The forty-third section declares, that whenever any damage is sustained by any passenger or his baggage, from fire, collision or other cause, the master and the owner of the vessel or either of them, and the vessel, shall be liable to each and every person so injured to the full amount of damage, if it happens through any neglect or failure to comply with the provisions of the law, or through known defects or imperfections of the steaming apparatus, or of the hull; and the captain, mate, engineer and pilot are also declared to be liable if the injury happens through their carelessness, negligence or willful misconduct, or their neglect or refusal to obey the provisions of the act as to navigating the vessel.
The act contains no express prohibition against using steam-pressure beyond the amount specified in the certificate, but such prohibition is necessarily implied from the provisions to which I have referred, taken in connection with the general purpose and tenor of the act. Nor does the act declare that the use of a higher pressure is negligence; but it declares that any neglect or failure to comply with the act, resulting in injury, gives a right of action for the damages sustained. It raises a statutory liability, founded on the omission to obey the law where such disobedience caused the injury. I see no ground upon which the power of Congress to make such an enactment can be assailed. It was incident to its general power over the subject to give a remedy by action against the carrier for injuries sustained by passengers, resulting from his violation of the law designed for their protection.
The learned counsel for the defendant, upon the argument, insisted that the liability of the owner, under the forty-third section, was confined to cases where he was chargeable with personal default or neglect in not complying with the act, and does not extend to cases where the injury was caused solely by the neglect of the master, or persons employed upon the vessel.

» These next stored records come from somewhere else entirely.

Relaxed surfaces of Sr2SiO4 (P21/c)

Miller indices refer to the conventional cell with roughly a = 5.7 Å, b = 7.1 Å, c = 11.0 Å, beta = 117.9°. A slab's termination, or an adsorbate's site, needn't be the most stable one. Unless it was free, the lattice is the bulk crystal's, which may come from another functional.

A (12-1) slab (64 O, 16 Si and 32 Sr atoms), relaxed in r2SCAN with the first 44 atoms held:
112
Lattice="9.7481 0 0 0.6198 13.363 0 0 0 28.2094" pbc="T T F"
Sr 7.502 10.915 11.918
O 4.899 10.958 11.914
Si 5.901 0.712 12.049
Si 9.496 7.315 11.999
O 8.988 8.87 12.124
Sr 9.237 0.498 12.445
O 6.909 1.94 12.415
Sr 6.16 7.053 12.365
Sr 4.518 3.591 12.839
O 3.768 8.704 12.789
Sr 1.441 10.146 12.76
O 1.69 1.774 13.081
Si 1.182 3.329 13.205
Si 4.777 9.932 13.156
O 6.398 13.049 13.291
Sr 3.795 13.092 13.287
Sr 2.473 6.632 13.425
O 9.618 6.646 13.466
O 6.242 9.3 13.573
O 6.719 4.722 13.709
O 9.464 3.23 13.956
O 2.19 4.196 14.15
O 8.797 11.249 14.06
O 1.523 12.215 14.254
O 4.269 10.724 14.5
O 4.745 6.145 14.637
O 1.369 8.799 14.744
Sr 8.514 8.814 14.784
O 4.589 2.397 14.918
Sr 7.193 2.354 14.923
Si 9.806 12.116 15.004
O 8.678 0.308 15.128
Si 6.211 5.513 15.053
Sr 9.547 5.299 15.449
O 7.219 6.742 15.42
Sr 6.47 11.854 15.37
O 3.459 0.142 15.794
Sr 1.131 1.585 15.765
Sr 4.828 8.393 15.844
O 2 6.575 16.086
Si 4.467 1.37 16.161
Si 1.492 8.13 16.21
Sr 3.485 4.53 16.291
O 6.089 4.487 16.296
O 7.941 1.798 8.121
O 7.663 8.419 8.229
O 0.831 2.975 8.548
O 5.124 9.788 8.557
O 0.899 11.596 8.61
Si 9.065 2.618 8.986
O 4.489 6.178 9.018
Sr 7.072 6.233 9.031
Sr 8.723 12.9 8.962
Si 6.58 9.305 9.075
O 8.339 4.05 9.376
Sr 9.608 9.346 9.471
O 7.427 10.676 9.503
Sr 6.096 2.521 9.597
Sr 1.289 5.111 9.714
Sr 4.865 11.828 9.744
O 3.615 3.774 9.936
Si 1.575 11.675 10.07
Si 4.432 5.146 10.246
Sr 3.739 8.333 10.193
O 9.218 1.67 10.36
Sr 2.074 1.903 10.387
O 6.229 8.377 10.403
O 2.2 10.199 10.376
O 2.683 12.826 10.405
O 5.942 4.667 10.718
O 7.008 13.331 10.668
O 8.416 6.461 11.113
O 1.157 7.347 11.13
O 10.023 11.821 11.121
O 4.438 1.355 11.645
O 3.858 5.901 11.572
O 1.037 3.95 11.724
Sr 8.227 4.12 11.868
Sr 2.761 11.326 16.342
O 9.95 11.495 16.486
O 5.93 0.727 16.565
O 7.129 9.544 16.637
O 0.964 3.624 17.088
O 9.831 8.098 17.08
O 2.572 8.984 17.096
O 3.98 2.114 17.541
O 5.045 10.778 17.491
Sr 8.294 0.179 17.823
O 1.15 0.412 17.85
O 8.305 2.619 17.805
O 8.787 5.246 17.833
O 4.759 7.068 17.806
Sr 7.248 7.112 18.016
Si 6.555 10.299 17.963
Si 9.413 3.77 18.139
O 7.372 11.671 18.273
Sr 6.123 3.617 18.465
Sr 9.699 10.334 18.496
Sr 4.892 12.924 18.613
O 3.561 4.769 18.707
Sr 1.379 6.099 18.739
O 2.649 11.395 18.833
Si 4.408 6.14 19.135
Sr 2.264 2.545 19.247
Sr 3.916 9.212 19.179
O 6.499 9.267 19.191
Si 1.923 12.828 19.223
O 0.341 3.85 19.599
O 5.863 5.657 19.653
O 10.156 12.47 19.661
O 3.325 7.026 19.98
O 2.427 0.284 20.088

A (011) slab (32 O, 8 Si and 16 Sr atoms), relaxed in r2SCAN with the first 22 atoms held:
56
Lattice="5.6724 0 0 -0.5325 12.0412 0 0 0 26.4463" pbc="T T F"
Si 1.595 1.801 11.16
O 2.949 2.696 11.399
Sr 4.49 4.708 11.491
Sr 1.388 10.726 11.487
O 1.742 8.146 11.776
Sr 4.288 8.291 11.879
Si 1.508 6.544 12.091
O 1.361 1.01 12.588
Sr 4.487 1.063 12.758
O 2.797 5.985 12.92
O 0.153 6.496 13.016
O -0.153 10.196 13.43
O 2.876 10.707 13.527
Sr 1.718 3.588 13.688
O 4.844 3.641 13.858
Si 4.164 10.149 14.355
Sr 1.384 8.401 14.567
O 3.931 8.547 14.67
O 3.256 1.955 15.048
Sr 4.285 5.967 14.959
Sr 1.182 11.984 14.955
Si 4.61 2.85 15.286
O 2.8 6.224 7.871
O -0.071 6.277 7.923
Sr 1.012 11.32 8.103
O 4.246 11.81 8.163
Si 4.193 5.952 8.636
Sr 1.345 4.519 8.694
O 4.219 4.287 8.971
Sr 1.439 7.746 9.177
O 2.634 9.967 9.283
Sr 4.27 1.88 9.4
Si 4.019 10.812 9.463
O -0.29 9.912 9.652
O 1.817 0.907 9.799
O 4.131 6.756 10.081
O 1.247 5.678 10.754
O 3.828 11.754 10.79
O 0.27 2.712 10.961
O 0.263 1.939 15.486
O 1.845 4.939 15.656
O 4.425 11.015 15.692
O 1.542 9.936 16.365
O 4.388 3.744 16.647
O 0.29 6.78 16.794
Sr 1.935 2.771 17.046
Si 1.654 5.88 16.984
O 3.038 6.726 17.164
Sr 4.234 8.946 17.269
O 1.986 0.364 17.475
Sr 4.86 0.132 17.753
Si 1.48 10.741 17.811
O 1.426 4.882 18.283
Sr 4.66 5.372 18.344
O 0.071 10.415 18.523
O 2.872 10.468 18.576

A (10-2) slab (48 O, 12 Si and 24 Sr atoms), relaxed in r2SCAN:
84
Lattice="7.0886 0 0 0 11.5431 0 0 0 29.0256" pbc="T T F"
Sr 3.415 1.067 7.845
Sr 0.13 6.838 7.845
O 1.322 0.089 8.155
O 2.611 3.218 8.23
O 2.222 5.86 8.155
O 0.933 8.989 8.23
O 0.147 4.318 8.89
Si 1.779 4.467 8.873
O 3.398 10.089 8.89
Si 1.765 10.239 8.873
O 5.545 1.244 9.015
O 5.088 7.016 9.015
Sr 4.755 4.419 9.202
Sr 5.878 10.191 9.202
Sr 0.936 1.579 10.169
Sr 2.608 7.351 10.169
O 2.338 4.608 10.422
O 1.206 10.379 10.422
O 3.35 1.212 10.46
Si 4.95 1.432 10.533
O 0.194 6.984 10.46
Si 5.683 7.204 10.533
O 5.396 2.89 11.132
O 5.237 8.661 11.132
O 5.678 0.261 11.436
O 4.955 6.032 11.436
Sr 0.122 4.779 11.819
Sr 3.422 10.551 11.819
Sr 3.535 4.033 12.534
Sr 0.01 9.804 12.534
O 1.206 2.556 12.583
O 2.338 8.327 12.583
O 1.899 5.752 13.273
O 1.645 11.523 13.273
Si 1.945 1.538 13.647
Sr 5.954 1.672 13.634
Si 1.6 7.309 13.647
Sr 4.679 7.444 13.634
O 3.541 1.802 13.708
O 0.003 7.573 13.708
O 5.825 4.227 13.913
O 4.808 9.999 13.913
O 1.264 1.871 15.113
O 2.28 7.643 15.113
O 3.548 4.296 15.318
O 7.085 10.068 15.318
Sr 1.135 4.426 15.392
Si 5.144 4.561 15.378
Sr 2.41 10.198 15.392
Si 5.489 10.332 15.378
O 5.19 0.346 15.753
O 5.443 6.118 15.753
O 5.883 3.543 16.442
O 4.75 9.314 16.442
Sr 3.554 2.066 16.492
Sr 7.079 7.837 16.492
Sr 6.967 1.319 17.207
Sr 3.666 7.091 17.207
O 2.134 0.066 17.59
O 1.411 5.838 17.59
O 1.693 3.209 17.894
O 1.852 8.98 17.894
Si 2.139 4.666 18.493
Si 1.405 10.438 18.493
O 4.75 1.491 18.604
O 3.739 4.886 18.566
O 5.883 7.262 18.604
O 6.894 10.657 18.566
Sr 6.152 4.519 18.857
Sr 4.481 10.291 18.857
Sr 2.333 1.679 19.824
Sr 1.211 7.45 19.824
O 1.544 4.854 20.01
O 2 10.626 20.01
O 6.942 1.781 20.136
O 3.691 7.552 20.136
Si 5.31 1.631 20.152
Si 5.323 7.403 20.152
O 4.478 2.881 20.795
O 6.155 8.652 20.795
O 4.867 0.238 20.871
O 5.766 6.01 20.871
Sr 3.674 5.032 21.181
Sr 6.959 10.803 21.181

A (12-2) slab (64 O, 16 Si and 32 Sr atoms), relaxed in r2SCAN with the first 46 atoms held:
112
Lattice="11.5431 0 0 -5.4447 11.9065 0 0 0 27.6986" pbc="T T F"
O 1.568 4.339 11.649
O 3.021 8.708 11.719
O 0.414 9.245 11.685
Si 1.899 9.915 11.758
Si -3.873 9.673 12.085
Sr 7.836 1.252 12.212
Sr 5.114 7.208 12.208
O -3.636 11.271 12.374
Sr -1.022 11.478 12.357
Sr 4.725 3.517 12.494
O 7.339 3.725 12.477
Sr 1.311 1.837 12.639
Sr -1.411 7.787 12.643
Si 7.576 5.323 12.766
Si 1.804 5.08 13.093
O 0.681 6.287 13.131
O 3.289 5.75 13.166
O 2.135 10.657 13.202
O -0.94 2.903 13.395
O -2.482 5.587 13.386
O -3.663 8.821 13.443
Sr 4.75 10.701 13.406
O 5.744 1.221 13.789
O 6.453 5.711 13.91
O 3.136 1.345 14.313
O 1.594 4.029 14.303
Sr 2.002 8.138 14.292
O -1.128 10.017 14.256
O 8.908 1.182 14.533
O 4.617 8.182 14.496
O -0.028 0.644 14.567
Si 10.393 1.852 14.605
Si 4.621 1.609 14.933
Sr -0.658 5.095 15.06
Sr -3.38 11.051 15.056
O 4.857 3.207 15.221
Sr 7.472 3.415 15.204
Sr 7.774 7.36 15.342
O -1.155 7.568 15.325
Sr 4.361 5.68 15.487
Sr 1.638 11.63 15.491
Si -0.918 9.166 15.613
Si 4.853 8.923 15.941
O 6.338 9.593 16.014
O 3.731 10.13 15.979
O -0.914 2.593 16.05
O -1.597 7.422 8.14
O 5.989 5.546 8.36
O 3.247 1.695 8.616
Sr 7.705 0.592 8.729
O 0.206 5.264 8.834
O 3.179 5.81 8.798
O 10.241 0.088 8.901
Si -1.126 6.154 9.047
Sr 2.018 3.727 9.128
Si 4.715 5.951 9.281
Sr 7.588 7.229 9.273
O 9.126 5.207 9.353
Sr -0.805 9.211 9.521
Si 4.346 1.302 9.737
O 5.895 1.828 9.678
O 5.013 7.532 9.693
Sr 7.083 4.033 9.826
O -1.114 11.557 9.773
Sr -3.67 11.887 9.755
Sr 4.44 9.803 9.964
O 9.008 2.12 10.109
Si 10.319 1.109 10.186
O 0.218 1.885 10.272
O -0.746 6.89 10.51
O 2.11 10.9 10.461
Sr 1.705 6.7 10.566
O 4.831 5.018 10.657
O -2.856 9.28 10.845
O 3.644 1.712 11.189
Sr -1.075 4.237 11.324
O 7.351 6.199 11.438
O 10.086 0.216 11.529
O 6.128 9.498 11.586
O 0.624 9.34 16.113
O 2.111 6.716 16.17
O 4.845 0.733 16.261
Sr 1.729 2.695 16.375
O 8.553 5.219 16.51
O -1.935 9.558 16.853
O 7.366 1.914 17.041
Sr 10.491 0.232 17.133
O 1.399 0.042 17.188
O 4.642 7.939 17.238
O 0.436 5.047 17.426
Si 1.878 5.823 17.512
O 3.189 4.811 17.59
Sr 2.312 9.036 17.734
Sr 5.113 2.898 17.873
Sr -1.121 6.952 17.943
O 7.866 7.281 17.925
O 6.302 5.104 18.021
Si 7.851 5.63 17.961
O 1.739 11.306 18.006
Sr -3.986 9.627 18.178
O 3.07 1.725 18.346
Si 7.482 0.98 18.418
Sr -0.835 11.609 18.425
Sr -1.364 3.204 18.571
Si 1.78 0.778 18.651
O 1.956 6.844 18.798
O 9.018 1.122 18.901
O 0.448 1.668 18.865
Sr 4.491 6.34 18.97
O 8.949 5.237 19.082
O 6.208 1.385 19.339
O -3.194 11.416 19.559

A (102) slab (64 O, 16 Si and 32 Sr atoms), relaxed in r2SCAN:
112
Lattice="7.0886 0 0 0 19.1439 0 0 0 26.9918" pbc="T T F"
O 2.166 0.968 7.72
O 1.379 10.54 7.72
O 4.551 2.927 8.07
O 6.082 12.499 8.07
Sr 2.145 3.218 8.254
Sr 1.399 12.79 8.254
O 7.013 4.143 8.574
O 3.62 13.715 8.574
Si 5.444 3.896 9.005
Sr 6.972 6.548 9.002
Si 5.189 13.468 9.005
Sr 3.661 16.12 9.002
Si 1.544 0.356 9.066
O 4.785 5.404 9.057
Si 2 9.928 9.066
O 5.848 14.976 9.057
O 7.012 0.185 9.191
Sr 4.617 0.836 9.19
O 3.621 9.757 9.191
Sr 6.016 10.408 9.19
O 1.278 8.487 9.405
O 2.266 18.059 9.405
Sr 3.445 7.176 9.9
Sr 0.099 16.748 9.9
O 2.119 1.402 10.265
O 1.425 10.974 10.265
O 5.391 3.195 10.518
O 5.242 12.767 10.518
O 1.405 6.037 10.765
O 2.139 15.609 10.765
O 5.74 7.509 10.92
O 4.893 17.081 10.92
Sr 0.025 1.745 11.614
Sr 3.519 11.317 11.614
O 4.803 0.382 11.824
O 5.83 9.954 11.824
O 3.498 8.629 11.923
O 0.046 18.201 11.923
Sr 1.074 8.544 12.015
Sr 2.47 18.116 12.015
Sr 5.963 5.214 12.131
Si 1.937 5.34 12.137
Si 5.105 8.504 12.073
Sr 4.67 14.786 12.131
Si 1.608 14.912 12.137
Si 5.528 18.076 12.073
O 3.554 5.312 12.204
O 7.079 14.884 12.204
Sr 3.525 2.51 12.33
O 1.297 3.85 12.309
Sr 0.019 12.081 12.33
O 2.247 13.422 12.309
O 1.323 6.242 13.371
O 2.222 15.814 13.371
O 1.622 1.086 13.456
O 5.467 7.895 13.536
O 1.922 10.658 13.456
O 5.166 17.467 13.536
O 5.766 2.738 13.621
O 4.867 12.31 13.621
O 5.791 5.131 14.683
Sr 3.563 6.471 14.662
O 4.842 14.703 14.683
Sr 7.07 16.043 14.662
O 3.535 3.669 14.788
O 0.009 13.241 14.788
Si 1.983 0.477 14.919
Si 5.152 3.641 14.855
Sr 1.125 3.766 14.861
Si 1.561 10.049 14.919
Si 5.481 13.213 14.855
Sr 2.419 13.338 14.861
Sr 6.015 0.436 14.977
Sr 4.618 10.008 14.977
O 3.59 0.352 15.068
O 7.043 9.924 15.068
O 2.286 8.598 15.167
O 1.259 18.17 15.167
Sr 7.063 7.236 15.378
Sr 3.57 16.808 15.378
O 1.349 1.472 16.072
O 2.196 11.044 16.072
O 5.683 2.943 16.227
O 4.95 12.515 16.227
O 1.697 5.786 16.474
O 1.847 15.358 16.474
O 4.969 7.579 16.727
O 5.664 17.151 16.727
Sr 3.643 1.805 17.092
Sr 6.99 11.377 17.092
O 5.81 0.493 17.586
O 4.823 10.065 17.586
Sr 2.471 8.145 17.802
O 0.076 8.796 17.801
Sr 1.073 17.717 17.802
O 3.468 18.368 17.801
O 2.304 3.577 17.935
Si 5.544 8.625 17.925
O 1.24 13.149 17.935
Si 5.089 18.197 17.925
Sr 0.117 2.432 17.99
Si 1.645 5.085 17.987
Sr 3.427 12.004 17.99
Si 1.9 14.657 17.987
O 0.076 4.838 18.418
O 3.469 14.41 18.418
Sr 4.943 5.762 18.738
Sr 5.69 15.334 18.738
O 2.537 6.054 18.922
O 1.007 15.626 18.922
O 4.923 8.013 19.272
O 5.71 17.585 19.272

A (11-2) slab (48 O, 12 Si and 24 Sr atoms), relaxed in r2SCAN with the first 32 atoms held:
84
Lattice="9.0788 0 0 -3.8768 10.8726 0 0 0 27.3128" pbc="T T F"
O 5.478 6.763 11.476
Sr -0.977 7.558 11.665
Sr 4.625 9.235 11.683
O -1.83 10.03 11.872
Sr 0.789 10.691 11.973
O 7.473 4.01 12.256
Sr 1.982 2.486 12.396
O 0.914 4.88 12.449
O 4.084 4.317 12.852
O 0.835 8.317 13.041
Si -0.494 4.629 13.253
Sr 7.561 1.651 13.355
O 5.015 1.88 13.387
O 2.902 10.023 13.394
O 3.29 7.393 13.54
Si -2.114 10.179 13.481
O 0.691 0.501 13.773
Si 2.219 8.588 13.832
O -1.034 6.014 13.926
O -2.798 8.744 13.919
Sr 5.499 6.243 13.958
Si 4.476 3.265 14.06
O -0.731 10.449 14.272
O -0.103 3.577 14.461
O 3.068 3.014 14.864
Sr 1.999 5.408 14.917
O 5.587 3.884 15.056
Sr -0.684 8.075 15.34
O 1.934 8.737 15.441
Sr 4.958 0.336 15.648
Sr 4.558 9.532 15.63
O 7.582 1.131 15.837
O 2.021 7.939 7.829
Sr 2.679 5.478 8.008
O 2.162 1.758 8.223
Sr 4.23 8.749 8.237
O 4.394 3.194 8.535
Sr 5.437 0.981 8.695
O 4.48 6.385 9.025
O 7.444 2.452 9.114
Si 3.026 2.647 9.228
O 4.609 10.805 9.317
Si 1.454 8.211 9.356
O -2.827 8.274 9.51
O 0.47 9.522 9.525
Sr -1.929 10.611 9.502
O 6.994 5.638 9.722
O 2.281 3.976 9.875
Si 5.839 6.728 9.868
O 0.852 6.777 9.9
Si 8.007 1.288 10.1
Sr -0.182 4.28 10.062
O 2.805 8.498 10.271
O 3.547 1.666 10.481
Sr 5.597 3.684 10.797
O 6.653 0.917 10.969
O 0.117 1.808 11.072
Sr 2.813 6.155 11.42
Sr 1.168 1.739 15.893
O 3.865 6.086 16.241
O 6.407 6.977 16.344
Sr 7.463 4.21 16.516
O 0.434 6.228 16.832
O -2.701 10.269 17.042
Si 5.053 6.606 17.213
Sr 4.164 3.614 17.251
O 3.129 1.117 17.412
Si 7.221 1.166 17.445
O 1.7 3.918 17.438
O 6.066 2.256 17.591
Sr 2.034 8.155 17.81
O -0.366 9.244 17.788
O 2.932 10.493 17.803
O 4.575 7.962 17.995
Si -1.349 10.556 17.956
Si 0.955 5.247 18.085
O 5.616 5.442 18.199
O -0.499 1.509 18.287
Sr -1.456 6.913 18.617
O -0.413 4.7 18.778
O 1.819 6.136 19.09
Sr 4.953 10.018 19.075
Sr 1.302 2.416 19.305
O -1.917 10.828 19.484

A (012) slab (48 O, 12 Si and 24 Sr atoms), relaxed in r2SCAN with the first 32 atoms held:
84
Lattice="5.6724 0 0 -0.5325 17.197 0 0 0 27.4008" pbc="T T F"
O 1.361 4.559 11.534
Sr 4.487 4.666 11.676
Sr 1.718 7.356 11.712
O 4.844 7.463 11.854
Sr 4.285 10.023 12.118
O 1.29 14.2 12.238
O 1.742 16.861 12.403
Sr 4.288 17.032 12.452
O 1.812 9.294 13.123
O 3.408 2.662 13.2
Si 1.508 15.455 13.234
O 0.379 2.148 13.279
Sr 4.49 13.525 13.28
O 0.306 11.486 13.355
O 3.256 6.27 13.538
Si 4.61 7.193 13.465
Si 1.595 10.674 13.936
O 2.949 11.597 13.863
O 0.227 6.38 14.046
Sr 1.715 4.342 14.121
O 0.153 15.718 14.122
Si 4.697 2.411 14.167
O 2.797 15.204 14.201
O 4.393 8.573 14.278
Sr 1.917 0.835 14.949
O 4.463 1.006 14.998
O 4.914 3.666 15.162
Sr 1.92 7.844 15.283
O 1.361 10.403 15.546
Sr 4.487 10.51 15.689
Sr 1.718 13.2 15.724
O 4.844 13.307 15.867
O 4.671 1.823 7.791
Sr 1.472 1.397 7.933
O 0.848 8.422 8.164
Sr 4.19 4.159 8.338
O 1.945 10.971 8.461
Sr 4.281 11.463 8.591
O 1.711 3.492 8.965
Si 1.419 9.581 9.118
O -0.235 13.618 9.287
O 2.757 13.91 9.347
Si 4.459 1.317 9.355
Sr 4.558 7.72 9.364
O 3.074 0.474 9.481
O 0.096 5.539 9.497
O 0.161 0.568 9.841
O 2.873 5.722 9.754
Si 1.503 4.839 9.901
O 2.658 9.079 10.115
O 0.094 10.009 10.072
Sr 1.186 15.554 10.105
Si 4.109 13.835 10.208
O 4.278 2.679 10.261
Sr 1.377 12.227 10.752
O 3.991 12.377 11.032
O 4.333 15.061 11.242
Sr 1.908 1.978 11.33
Sr 4.297 15.888 16.071
O 1.872 2.805 16.159
O 2.214 5.49 16.369
Sr 4.828 5.639 16.649
O 1.927 15.187 17.14
Si 2.096 4.031 17.193
Sr 5.019 2.312 17.296
O 0.438 7.857 17.329
O 3.547 8.787 17.285
Si 4.702 13.028 17.5
O 0.904 0.101 17.56
O 3.332 12.144 17.647
O 3.663 0.195 17.919
O 0.437 12.328 17.904
Sr 1.647 10.146 18.037
Si 1.746 16.55 18.045
O 3.448 3.956 18.054
O 0.767 4.248 18.114
Si 4.786 8.285 18.282
O 4.494 14.374 18.436
Sr 1.924 6.403 18.81
O 4.26 6.895 18.94
Sr 2.015 13.707 19.063
O 5.357 9.444 19.237
Sr 4.733 16.469 19.467
O 1.534 16.043 19.61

I am of opinion that this is not the true construction of the section. The act was not intended to limit the common-law liability of ship-owners, as carriers of passengers. ( 47 N.Y., 291.) The object of the act, as its title indicates, was to provide additional safeguards and better security for the lives of passengers on steam vessels; and to secure the observance of the law, and the exercise of a vigilant supervision and care in respect to the construction, equipment and management of steam vessels by the owners, they were charged with an absolute liability, if from any neglect or failure to comply with the law, passengers sustained injury. The act provides that inspectors shall establish rules to be observed by steam vessels in passing each other, and, by the forty-eighth section, lights of different colors are to be carried in certain defined positions. The forty-third section includes injuries from collisions, and if a collision should happen from a failure to comply with the rules established by the inspectors for the passing of vessels, or from an omission to keep or show the proper lights, it could not be denied, I think, that the owner would be liable for an injury to a passenger from the collision, under that section, although the actual fault was that of the master or mariners, and not of the owner.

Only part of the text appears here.